[Tutor] Deterimining the maximum length of a field in csv file

Mon Feb 1 06:55:12 CET 2010

I would appreciate some help on this:

I want a script that can

1. determine the fieldnames from a csv file from the first line
2. determine the maximum length of data for each field in that file.

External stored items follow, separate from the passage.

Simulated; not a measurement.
{"material": "amorphous Sn₆₄Zn₂₅Ge₁₁ oxide", "nominal_atomic_percent": {"Ge": 4.0, "O": 63.64, "Sn": 23.27, "Zn": 9.09}, "how_its_cells_were_made": "The learned potential PET-MAD-S 1.6 cooled 6 melts of about 99 atoms (starting temperature 3300 to 3700 K) at 72 to 81 K/ps, with its pressure corrected to DFT's, to 45% of their starting temperature, and then to 300 K in a few ps. VASP, in r²SCAN+rVV10 without spin, then relaxed each glass's atoms and volume at 0 K. Springs kept the hot anions from pairing. So fast a quench leaves more disorder than a real glass has, and the composition may really crystallise or unmix.", "cell": "Number 5 of 6. One cell's values scatter about the glass's.", "atoms_in_the_cell": {"Ge": 4, "O": 63, "Sn": 23, "Zn": 9}, "structure": {"method": "A learned potential's quench, last relaxed in r²SCAN+rVV10 by our DFT code.", "cubic_cell_side_angstrom": 10.726, "positions_angstrom": {"Ge": [[3.02, 8.87, 0.89], [8.01, 4.89, 2.82], [0.57, 10.65, 9.82], [9.0, 8.52, 6.32]], "O": [[9.71, 0.23, 2.82], [0.31, 2.87, 3.4], [4.79, 5.82, 4.73], [4.51, 0.95, 4.19], [0.04, 9.3, 8.7], [2.94, 3.2, 4.35], [1.69, 9.12, 10.49], [3.73, 4.65, 2.16], [6.29, 1.95, 6.37], [8.36, 9.88, 7.59], [9.42, 5.61, 1.9], [8.52, 8.62, 2.79], [0.45, 8.2, 2.35], [8.6, 2.53, 7.89], [9.93, 0.93, 9.17], [3.01, 8.32, 7.92], [4.22, 8.37, 10.43], [5.27, 10.04, 6.98], [2.87, 10.54, 6.2], [0.42, 4.09, 8.78], [0.57, 1.87, 6.71], [1.06, 0.74, 0.59], [6.49, 8.75, 9.41], [4.84, 8.61, 4.19], [5.57, 7.08, 2.23], [7.86, 5.0, 6.75], [9.82, 3.02, 0.58], [9.35, 9.47, 0.25], [7.98, 7.25, 0.13], [8.79, 4.82, 9.4], [4.96, 2.18, 1.06], [6.29, 9.62, 1.36], [0.54, 6.73, 7.52], [7.72, 0.97, 0.27], [7.46, 8.13, 5.52], [2.54, 7.76, 5.01], [8.45, 3.62, 3.94], [2.63, 5.27, 6.67], [5.64, 3.38, 4.27], [7.46, 6.08, 3.99], [2.56, 6.17, 9.43], [7.04, 4.03, 1.72], [5.12, 5.67, 10.44], [4.41, 0.51, 9.72], [3.5, 10.36, 1.63], [9.98, 9.97, 5.76], [2.97, 3.29, 9.92], [1.91, 0.93, 9.01], [10.64, 6.84, 10.35], [2.54, 2.25, 1.99], [10.54, 4.83, 5.92], [1.35, 10.58, 3.81], [8.82, 7.36, 7.75], [10.24, 7.64, 5.14], [1.35, 4.82, 1.01], [3.49, 2.59, 6.99], [2.87, 7.29, 1.67], [1.89, 5.74, 3.82], [5.18, 7.3, 6.94], [5.36, 4.68, 7.08], [8.9, 1.65, 5.42], [6.91, 0.65, 3.18], [6.64, 2.97, 9.52]], "Sn": [[8.47, 8.7, 9.29], [9.73, 5.35, 7.69], [3.78, 6.9, 3.39], [1.74, 4.03, 2.83], [3.21, 5.16, 0.24], [5.98, 7.62, 0.35], [3.04, 1.41, 0.17], [10.33, 4.83, 0.02], [1.81, 2.78, 8.19], [3.98, 4.21, 5.68], [9.63, 7.61, 1.31], [3.91, 8.75, 6.11], [9.5, 0.81, 7.12], [8.62, 2.38, 9.94], [8.13, 10.44, 1.8], [4.36, 2.59, 2.93], [7.24, 2.11, 4.44], [6.53, 6.29, 5.85], [1.36, 7.75, 9.01], [1.16, 6.36, 5.6], [6.83, 3.46, 7.62], [10.53, 9.34, 3.82], [4.49, 0.97, 6.23]], "Zn": [[3.86, 6.33, 7.98], [6.84, 7.94, 3.49], [5.91, 3.97, 0.27], [10.1, 3.2, 5.01], [5.87, 0.56, 0.15], [1.45, 0.78, 5.4], [4.7, 9.5, 8.83], [5.06, 10.2, 2.98], [0.66, 1.18, 2.45]]}}, "density": {"method": "The volume that VASP's r²SCAN+rVV10 gave after the learned potential's quench.", "known_error": "It was 4% from the measured density (root mean square) in 45 oxide glasses and dense films.", "g_per_cm3": 6.21}, "thermal_conductivity": {"method": "Calculated by the harmonic theory of Allen and Feldman, in r²SCAN+rVV10 without spin, by our plane-wave PAW DFT code. That relaxed the cell's atoms again at its volume, to 0.003 eV/Å, and found its force constants by perturbation theory, at 500 eV and Γ. They were interpolated to 4×4×4 wavevectors, with the long-ranged forces of the Born charges. A mode's diffusivity sums its couplings to the others by the heat flux, and we gave that sum's delta function a Gaussian's standard deviation of 1.1 meV, which is four spacings of the lower half of the modes. The modes have Bose–Einstein statistics, and the structure is frozen at every temperature. Anharmonicity, the long free paths of sound waves, any electrons' heat and a film's interfaces are left out.", "known_error": "It usually reads low, and it failed its check on films. For about 55 bulk oxide glasses at room temperature, it gave a median 0.8 of the measured value, and 0.65 to 1.1 for eight in ten. About a quarter of those were measured as diffusivities, which we multiplied by our own heat capacities. For 19 oxide and nitride films the median was 0.8 too, but that range was 0.5 to 1.6, and it predicted the changes between one laboratory's films no better than assuming none. In–Zn and In–Ga–Zn oxides read 0.45 to 0.75, and no oxide of Hf or Zr could be checked. Other temperatures are nearly unchecked, and the cold values can be much lower still, as Si₃N₄'s was at 100 K.", "at_300_k_w_per_m_k": 0.755, "along_x_y_and_z_at_300_k_w_per_m_k": [0.754, 0.755, 0.756], "by_temperature_w_per_m_k": {"100 K": 0.412, "150 K": 0.547, "200 K": 0.642, "250 K": 0.708, "300 K": 0.755, "400 K": 0.812, "500 K": 0.844, "600 K": 0.863}}, "dielectric_response": {"method": "Perturbation theory in r²SCAN+rVV10 by our DFT code, on a shifted 2×2×2 mesh, with the ions' part from the harmonic modes at Γ. One soft mode can dominate that part in a cell.", "known_error": "These weren't themselves checked against measurements. In 356 oxide cells both constants were a median 2% above those of a method in VASP, whose static constant erred by about 25% against measured oxides. That one was 1.6 to 1.8 times too high for five of nine films with much La or Zr, and only 0.4 to 0.6 of the four highest measured constants, those of Nb₂O₅, SrTa₂O₆, LaLuO₃ and a bismuth borate.", "electronic_dielectric_constant": 4.2, "static_dielectric_constant": 15.8, "mean_born_charges_e": {"Ge": 3.64, "O": -2.03, "Sn": 4.06, "Zn": 2.22}}, "run_times": ["r²SCAN+rVV10 relaxation, perturbation theory with a field and Allen–Feldman sums in our DFT code (99 atoms): 629 s on 16 vCPUs (AMD EPYC)."]}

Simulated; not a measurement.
{"formula": "C10H8O8Zn", "space_group": "C2/c", "property": "relaxed structure and formation energy", "method": {"name": "r²SCAN+rVV10", "program": "dft", "known_error": "On molecular and organic crystals with hydrogen in our tests, none with a Hubbard U, it put 14 formation energies 0.1 eV per atom below their measured enthalpies, and made volumes 5% too small, on average. Its competing phases and elements may have used one too. Put on one zero, their energies agreed within 0.13 meV per atom in nine of ten, but about one magnetic run in fifty ended in another state."}, "notes": ["The hull is built from a list of measured and predicted phases of these elements, in the same method. Most of those were relaxed by a learned potential and then loosely by DFT, which in a few left the potential's cell as it was.", "The formation energy leaves out zero-point energy, which matters with so much hydrogen.", "An organic compound can lie far above the hull and still keep, since its bonds change only over high barriers.", "The groups are judged by their atoms' distances, and leave out bonds to metals.", "A label such as H1 counts that element's sites, in the structure's order.", "The formation energy is relative to hcp Zn, H₂ molecules, graphite and O₂ molecules.", "Our list of phases has no other structure of this formula, so none was compared.", "The gap in r²SCAN+rVV10 is typically 20 to 30% too narrow, by our tests."], "values": {"formation_energy_eV_per_atom": -0.652, "energy_above_hull_meV_per_atom": 200, "cohesive_energy_eV_per_atom": 5.11, "band_gap_eV": 2.24, "gap_is_direct": false, "least_direct_gap_eV": 2.26, "density_g_per_cm3": 2.09, "volume_Å3_per_atom": 9.45, "magnetic_order": "none", "covalent_groups_of_non_metals_per_formula_unit": {"H2O": 2, "C10H4O6": 1}, "dimensions_of_bonding": 1, "is_polar": false, "nearest_neighbours_Å": {"H–O": 0.98, "H–C": 1.08, "C–O": 1.27, "Zn–O": 1.93}, "neighbours": {"Zn": "4 O (2 at 1.93 and 2 at 1.97 Å) [ZnO₄ tetrahedron, angles 101 to 118°]", "H1": "1 O at 1.00 Å, facing 1 O at 1.64 Å (O–H···O 178°)", "H2": "1 O at 0.98 Å, facing 1 O at 1.78 Å (O–H···O 169°)", "H3 and H4": "1 C at 1.08 Å", "C1": "2 O at 1.27 Å (123° apart) and 1 C at 1.45 Å", "C2 and C5": "1 O at 1.36 to 1.37 Å and 2 C at 1.37 to 1.45 Å", "C3 and C4": "1 H at 1.08 Å and 2 C at 1.37 to 1.41 Å (C–C–C 106 to 107°)", "O1": "1 C at 1.27 Å", "O2": "2 H at 0.98 and 1.00 Å (105° apart) and 1 Zn at 1.97 Å", "O3": "1 C at 1.27 Å and 1 Zn at 1.93 Å (C–O–Zn 115°)", "O4": "2 C at 1.36 and 1.37 Å (106° apart)"}, "lowest_mixture_of_other_formulas": [{"formula": "H2O", "space_group": "R-3", "share_of_atoms": 0.444, "formation_energy_eV_per_atom": -1.067, "structure_is_from": "the Materials Project"}, {"formula": "C", "share_of_atoms": 0.315}, {"formula": "ZnCO3", "space_group": "R-3c", "share_of_atoms": 0.185, "formation_energy_eV_per_atom": -1.623, "structure_is_from": "the Materials Project"}, {"formula": "CO2", "space_group": "Pa-3", "share_of_atoms": 0.056, "formation_energy_eV_per_atom": -1.384, "structure_is_from": "the Materials Project"}], "energy_above_that_mixture_meV_per_atom": 200}, "structure": {"cell": {"a": 15.095, "b": 5.841, "c": 11.788, "beta": 100.93}, "sites": [["Zn", "4e", 0, 0.1604, 0.25], ["H", "8f", 0.0134, 0.5138, 0.1192], ["H", "8f", 0.0382, 0.2925, 0.0562], ["H", "8f", 0.1314, 0.1011, 0.6041], ["H", "8f", 0.2207, 0.2785, 0.2], ["C", "8f", 0.0985, 0.187, 0.8671], ["C", "8f", 0.1736, 0.3469, 0.8874], ["C", "8f", 0.1978, 0.0431, 0.5962], ["C", "8f", 0.2444, 0.152, 0.1464], ["C", "8f", 0.2453, 0.3504, 0.4654], ["O", "8f", 0.0274, 0.2272, 0.9063], ["O", "8f", 0.04, 0.3581, 0.1335], ["O", "8f", 0.109, 0.0099, 0.8083], ["O", "8f", 0.1666, 0.4668, 0.4558]], "relaxed_in": "r²SCAN+rVV10", "before_relaxation": {"source": "a measured one from the Crystallography Open Database", "space_group": "C2/c", "cell": {"a": 15.355, "b": 5.888, "c": 11.99, "beta": 100.76}, "sites": [["Zn", "4e", 0, 0.1466, 0.25], ["H", "8f", 0.0121, 0.485, 0.123], ["H", "8f", 0.0368, 0.295, 0.074], ["H", "8f", 0.1428, 0.0941, 0.6036], ["H", "8f", 0.225, 0.2542, 0.1929], ["C", "8f", 0.0994, 0.1918, 0.8669], ["C", "8f", 0.1748, 0.3487, 0.8886], ["C", "8f", 0.1991, 0.0464, 0.596], ["C", "8f", 0.2453, 0.1488, 0.1459], ["C", "8f", 0.2457, 0.3506, 0.4655], ["O", "8f", 0.0301, 0.2326, 0.9059], ["O", "8f", 0.0362, 0.3477, 0.1341], ["O", "8f", 0.1088, 0.0191, 0.8064], ["O", "8f", 0.1679, 0.4669, 0.4573]]}}, "measured": ["Measured at 100 K: a = 15.355 Å, b = 5.888 Å, c = 11.990 Å and β = 100.76° (Huang et al., Acta Crystallographica B, 2017; COD 2108124). The relaxed volume is 4.2% smaller. In the measured cell, the relaxed fractional coordinates put every atom but H within 0.09 Å of its measured place, and every H within 0.22 Å. A measured place of H is often rough, above all where it was found with X-rays, which hardly see H and put it too near the atom that it is bonded to."], "notes_on_the_results": {"notes": ["DFT reaches this structure both by itself and after a learned potential has taken the relaxation's first steps. No distortion of lower symmetry was looked for, except any that an order of spins or orbitals brings, so the crystal may be unstable against one.", "The strongest bonds, judged by their lengths, form chains, and the shortest contact between those is H–O at 1.64 Å. Between atoms other than H it is O–O at 2.63 Å.", "No moments survive from a start with parallel spins.", "The band gap is indirect, from the zone-boundary point k = (1, 0, 0) to Γ. The least direct gap lies at the zone-boundary point k = (1, 0, 0). Here k is in the reciprocal axes of the conventional cell."]}, "run_times": {"relaxation_and_ground_state": ["The learned potential PET-MAD, first guess at the structure, which DFT may not use (54 atoms): 24 s on 4 vCPUs (Intel Xeon).", "r²SCAN+rVV10 single point, 2 runs (54 atoms, 24 k-points, spin-polarised): 14 to 15 s each on 16 vCPUs (AMD EPYC).", "r²SCAN+rVV10 relaxation, 4 runs (54 atoms): from 16 s (15 k-points, 8 steps) to 40 s (24 k-points, 14 steps) on 16 vCPUs (AMD EPYC), summing to 99 s.", "r²SCAN+rVV10 single point with band energies, 3 runs (54 atoms, 24 k-points): from 14 s (bands at 22 k-points) to 21 s (bands at 61 k-points) on 16 vCPUs (AMD EPYC), summing to 49 s.", "Together these used 49 vCPU-minutes."]}}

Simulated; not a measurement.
{"formula": "TlCuPO4", "space_group": "C2/c", "property": "magnetic ordering temperature, exchange couplings and magnons", "method": {"name": "r²SCAN+U (U = 3 eV on Cu) fit to collinear orders' energies, with a classical Monte Carlo", "program": "The DFT code and UppASD 6.0.2", "known_error": "Our tests had too few crystals with such spins to give its error."}, "notes": ["The couplings are from the energies of collinear orders, with the relaxed crystal held. 13 runs were made, in cells of up to 56 atoms. The k-meshes have 12 to 24 points.", "Without a U, this fit gave KCuF₃ five times its measured temperature, so with spins on Cu its temperatures may be far too high.", "The Curie–Weiss temperature is much rougher than an ordering temperature, and can have the wrong sign where couplings compete.", "A coupling's neighbours are the number of such pairs that an atom of its first site has, on average.", "With the same couplings, quantum spins S would have mean-field and Curie–Weiss temperatures (S + 1)/S times as large as these classical ones.", "With a U the couplings and magnons may still be too strong. Classical spins order too low, which can hide that in the temperature.", "The values leave out spin–orbit coupling.", "The remaining notes are on the crystal's structure and ground state.", "In our tests on ten oxides and oxychlorides of divalent Cu, the gap in r²SCAN with a U missed measured ones by 0.4 eV on average, and was from 1.0 too narrow to 0.4 too wide.", "r²SCAN+U can choose the wrong magnetic order, or give one to a crystal that really has none.", "Where Cu is beyond divalent, the gap and the moments can be false: r²SCAN with a U gave both to LaCuO₃, whose films are paramagnetic metals (Wang et al., arXiv:2504.07369, 2025)."], "caution": "Some of these results are doubtful; see the notes after them.", "values": {"neel_temperature_K": 17, "mean_field_temperature_K": 86, "curie_weiss_temperature_K": -81, "model_keeps_the_order": true, "magnon_bandwidth_meV": 46, "fastest_magnon_speed_km_per_s": 23, "mean_spins_with_what_they_induce_μB": {"Cu": 1.0}, "chief_couplings": [{"pair": "Cu–Cu", "distance_Å": 3.35, "neighbours": 1, "spins": "opposed", "J_meV": -0.24}, {"pair": "Cu–Cu", "distance_Å": 3.39, "neighbours": 1, "spins": "opposed", "J_meV": -0.19}, {"pair": "Cu–Cu", "distance_Å": 3.48, "neighbours": 2, "spins": "opposed", "J_meV": -10.6}, {"pair": "Cu–Cu", "distance_Å": 4.84, "neighbours": 2, "spins": "parallel", "J_meV": 0.35}, {"pair": "Cu–Cu", "distance_Å": 6.74, "neighbours": 2, "spins": "parallel", "J_meV": -0.03}]}, "structure": {"cell": {"a": 6.736, "b": 6.96, "c": 17.918, "beta": 93.41}, "sites": [["Tl", "8f", 0.0078, 0.2054, 0.4381], ["Cu", "8f", 0.2484, 0.0771, 0.7494], ["P", "8f", 0.0317, 0.3275, 0.8539], ["O", "8f", 0.0913, 0.1429, 0.6603], ["O", "8f", 0.0919, 0.4875, 0.1618], ["O", "8f", 0.1258, 0.333, 0.9325], ["O", "8f", 0.1994, 0.3268, 0.7951]], "relaxed_in": "r²SCAN+U (U = 3 eV on Cu)", "starting_structure": "a calculated one from the Materials Project"}, "ground_state": {"method": "r²SCAN+U", "program": "dft", "energy_above_hull_meV_per_atom": 0, "magnetic_order": "antiferromagnetic"}, "notes_on_the_results": {"notes": ["They are fitted to E = −Σ J e·e over pairs of unit vectors, so a positive J favours parallel spins. There are 7 couplings, out to 9.0 Å, which take in those of longer bonds. Of the couplings, 2 are too small to tell from none, and taken as none. The fit has no separate term for one bond within that reach. The fit misses the energies by 0.01 meV per spin, where those energies span 22 meV per spin.", "All of one atom's couplings add up to: Cu +22.2 meV. In such a sum each counts as positive where it favours this order. In the model, parallel spins lie 22 meV per spin above this order, with the structure held.", "In the model this order is stable against every small turn, so no spiral, canting or other order lies lower.", "In one direction its order has next to no stiffness, since its layers or chains are hardly coupled or since couplings cancel, and a lone layer or chain of such spins never quite orders. So the Monte Carlo's figure is only an estimate: the temperature at which the order spreads across the finite sample that was simulated, or across one of its layers. Whether and where the real crystal orders would depend on its anisotropy and on quantum fluctuations, which are left out.", "The magnons are from linear spin-wave theory without anisotropy. The long waves' speed in the slowest direction couldn't be settled."]}, "run_times": {"this_property": ["r²SCAN+U single point, 13 runs (spin-polarised): from 15 s to 73 s (both of those: 56 atoms, 12 k-points) on 16 vCPUs (AMD EPYC), summing to 6.3 min.", "UppASD, classical Heisenberg Monte Carlo temperature scan with the model's ground state and spin waves (4 spins and 16 couplings per cell, supercells of some thousands of spins): 19 s on 16 vCPUs (Intel Xeon).", "Together these used 1.8 vCPU-hours."]}}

So far I could not figure out how to do 1 and my effort for the second
one is not working as expected.  Here is my present code:

reader = csv.DictReader(open("/media/usb0/kbase/web2py/db_scopus_rou.csv"),delimiter
= ',')
csv.field_size_limit(1000000)
reader.fieldnames  = ["scopus_rou.id","scopus_rou.Authors","scopus_rou.Title",
         "scopus_rou.Year","scopus_rou.Source_title","scopus_rou.Volume",
         "scopus_rou.Issue","scopus_rou.Art_No","scopus_rou.Page_start",
         "scopus_rou.Page_end","scopus_rou.Page_count","scopus_rou.Cited_by",
         "scopus_rou.Link","scopus_rou.Affiliations",
         "scopus_rou.Authors_with_affiliations","scopus_rou.Abstract",
         "scopus_rou.Author_Keywords","scopus_rou.Index_Keywords",
         "scopus_rou.Molecular_Sequence_Numbers","scopus_rou.Chemicals_CAS",
         "scopus_rou.Tradenames","scopus_rou.Manufacturers",
         "scopus_rou.Funding_Details","scopus_rou.Refs",
         "scopus_rou.Correspondence_Address","scopus_rou.Editors",
         "scopus_rou.Sponsors","scopus_rou.Publisher",
         "scopus_rou.Conference_name","scopus_rou.Conference_date",
         "scopus_rou.Conference_location","scopus_rou.Conference_code",
         "scopus_rou.ISSN","scopus_rou.ISBN","scopus_rou.CODEN",
         "scopus_rou.DOI","scopus_rou.Pubmed_ID","scopus_rou.Language",
         "scopus_rou.Abbreviated_Source_Title","scopus_rou.Document_Type",
         "scopus_rou.Source"]

maksimum = { "scopus_rou.id":0,"scopus_rou.Authors":0,"scopus_rou.Title":0,
         "scopus_rou.Year":0,"scopus_rou.Source_title":0,"scopus_rou.Volume":0,
         "scopus_rou.Issue":0,"scopus_rou.Art_No":0,"scopus_rou.Page_start":0,
         "scopus_rou.Page_end":0,"scopus_rou.Page_count":0,"scopus_rou.Cited_by":0,
         "scopus_rou.Link":0,"scopus_rou.Affiliations":0,
         "scopus_rou.Authors_with_affiliations":0,"scopus_rou.Abstract":0,
         "scopus_rou.Author_Keywords":0,"scopus_rou.Index_Keywords":0,
         "scopus_rou.Molecular_Sequence_Numbers":0,"scopus_rou.Chemicals_CAS":0,
         "scopus_rou.Tradenames":0,"scopus_rou.Manufacturers":0,
         "scopus_rou.Funding_Details":0,"scopus_rou.Refs":0,
         "scopus_rou.Correspondence_Address":0,"scopus_rou.Editors":0,
         "scopus_rou.Sponsors":0,"scopus_rou.Publisher":0,
         "scopus_rou.Conference_name":0,"scopus_rou.Conference_date":0,
         "scopus_rou.Conference_location":0,"scopus_rou.Conference_code":0,
         "scopus_rou.ISSN":0,"scopus_rou.ISBN":0,"scopus_rou.CODEN":0,
         "scopus_rou.DOI":0,"scopus_rou.Pubmed_ID":0,"scopus_rou.Language":0,
         "scopus_rou.Abbreviated_Source_Title":0,"scopus_rou.Document_Type":0,
         "scopus_rou.Source":0}
ry = 0
try:
    for row in reader:
        ry = ry + 1
        for k in  reader.fieldnames:
            try:
                lengte = len(row[k].strip())
            except:
                lengte = 0
            if k in maksimum:
                if lengte > maksimum[k]:
                    maksimum[k]= lengte
                else:
                    maksimum[k] = lengte
        print maksimum
except:
    pass

for l in maksimum.keys:
    print ("%s: %d\n" % (l, maksimum(l)))

Regards
Johann